ASSIGNMENT: Reproduce every entry exactly.

━━━ RECORD SET ━━━

Calculated properties

1. rhombohedral IrCsS2 (space group R-3m): DFT-PBEsol (remark: without LO-TO splitting) highest optical phonon frequency at Γ 337 1/cm
2. monoclinic ordered Si0.5Ge0.125Sn0.375 (space group P2), +2.4% uniaxial strain along [001]: PET-MAD-S 1.6 (machine-learned potential) (remark: without LO-TO splitting) highest optical phonon frequency at Γ 417 1/cm
3. cubic CuSrP (space group F-43m): DFT-PBEsol (remark: without LO-TO splitting) highest optical phonon frequency at Γ 269 1/cm
4. NaSc2BiO6 (space group R3): MACE-MPA-0 (machine-learned potential) (remark: without LO-TO splitting) highest optical phonon frequency at Γ 623 1/cm
5. alpha-AuTi, +1.12% shear strain between [110] and [001]: PET-OMat-S (machine-learned potential) (remark: without LO-TO splitting) highest optical phonon frequency at Γ 276 1/cm
6. monoclinic V6C5 (space group C2/m), on the lattice of Nb6C5: DFT-PBEsol (remark: without LO-TO splitting) highest optical phonon frequency at Γ 726 1/cm
7. trigonal Zn2PtTi3 (space group P-3m1): DFT-PBEsol (remark: without LO-TO splitting) highest optical phonon frequency at Γ 266 1/cm
8. orthorhombic ordered Ge0.3Si0.7 (space group Imm2), -0.5% uniaxial strain along [010]: DFT-PBEsol (remark: without LO-TO splitting) highest optical phonon frequency at Γ 493 1/cm [experiment: Ge0.3Si0.7 (alloy, Fd-3m): highest zone-centre phonon 499 cm⁻¹ (film, Raman)]
9. Cu3Si (space group Pm-3m): DFT-PBEsol (remark: without LO-TO splitting) highest optical phonon frequency at Γ 281 1/cm
10. trigonal CuAcSeO6 (space group P312), on the lattice of AcCuTeO6: SevenNet-l3i5+D3(BJ) (machine-learned potential) (remark: without LO-TO splitting) highest optical phonon frequency at Γ 605 1/cm
11. tetragonal CeC2 (cerium dicarbide) (space group I4/mmm): SevenNet-0 (machine-learned potential) (remark: without LO-TO splitting) highest optical phonon frequency at Γ 1522 1/cm
12. hexagonal Pd3W (space group P63/mmc): DFT-PBEsol (remark: without LO-TO splitting) highest optical phonon frequency at Γ 240 1/cm
13. Cs2AuBr (space group P4/mmm): DFT-PBEsol (remark: without LO-TO splitting) highest optical phonon frequency at Γ 78 1/cm
14. monoclinic GaAl2In3P6 (space group C2/m): DFT-PBEsol (remark: without LO-TO splitting) highest optical phonon frequency at Γ 296 1/cm
15. NiAs-type SnCu (space group P63/mmc), +2.4% biaxial strain in the (10-10) plane: HSE03 (remark: without LO-TO splitting) highest optical phonon frequency at Γ 197 1/cm
16. orthorhombic In2ScLuN4 (space group Cmmm): DFT-PBEsol (remark: without LO-TO splitting) highest optical phonon frequency at Γ 581 1/cm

━━━

WORKED SOLUTION:
Calculated properties

1. rhombohedral IrCsS2 (space group R-3m): DFT-PBEsol (remark: without LO-TO splitting) highest optical phonon frequency at Γ 337 1/cm
2. monoclinic ordered Si0.5Ge0.125Sn0.375 (space group P2), +2.4% uniaxial strain along [001]: PET-MAD-S 1.6 (machine-learned potential) (remark: without LO-TO splitting) highest optical phonon frequency at Γ 417 1/cm
3. cubic CuSrP (space group F-43m): DFT-PBEsol (remark: without LO-TO splitting) highest optical phonon frequency at Γ 269 1/cm
4. NaSc2BiO6 (space group R3): MACE-MPA-0 (machine-learned potential) (remark: without LO-TO splitting) highest optical phonon frequency at Γ 623 1/cm
5. alpha-AuTi, +1.12% shear strain between [110] and [001]: PET-OMat-S (machine-learned potential) (remark: without LO-TO splitting) highest optical phonon frequency at Γ 276 1/cm
6. monoclinic V6C5 (space group C2/m), on the lattice of Nb6C5: DFT-PBEsol (remark: without LO-TO splitting) highest optical phonon frequency at Γ 726 1/cm
7. trigonal Zn2PtTi3 (space group P-3m1): DFT-PBEsol (remark: without LO-TO splitting) highest optical phonon frequency at Γ 266 1/cm
8. orthorhombic ordered Ge0.3Si0.7 (space group Imm2), -0.5% uniaxial strain along [010]: DFT-PBEsol (remark: without LO-TO splitting) highest optical phonon frequency at Γ 493 1/cm [experiment: Ge0.3Si0.7 (alloy, Fd-3m): highest zone-centre phonon 499 cm⁻¹ (film, Raman)]
9. Cu3Si (space group Pm-3m): DFT-PBEsol (remark: without LO-TO splitting) highest optical phonon frequency at Γ 281 1/cm
10. trigonal CuAcSeO6 (space group P312), on the lattice of AcCuTeO6: SevenNet-l3i5+D3(BJ) (machine-learned potential) (remark: without LO-TO splitting) highest optical phonon frequency at Γ 605 1/cm
11. tetragonal CeC2 (cerium dicarbide) (space group I4/mmm): SevenNet-0 (machine-learned potential) (remark: without LO-TO splitting) highest optical phonon frequency at Γ 1522 1/cm
12. hexagonal Pd3W (space group P63/mmc): DFT-PBEsol (remark: without LO-TO splitting) highest optical phonon frequency at Γ 240 1/cm
13. Cs2AuBr (space group P4/mmm): DFT-PBEsol (remark: without LO-TO splitting) highest optical phonon frequency at Γ 78 1/cm
14. monoclinic GaAl2In3P6 (space group C2/m): DFT-PBEsol (remark: without LO-TO splitting) highest optical phonon frequency at Γ 296 1/cm
15. NiAs-type SnCu (space group P63/mmc), +2.4% biaxial strain in the (10-10) plane: HSE03 (remark: without LO-TO splitting) highest optical phonon frequency at Γ 197 1/cm
16. orthorhombic In2ScLuN4 (space group Cmmm): DFT-PBEsol (remark: without LO-TO splitting) highest optical phonon frequency at Γ 581 1/cm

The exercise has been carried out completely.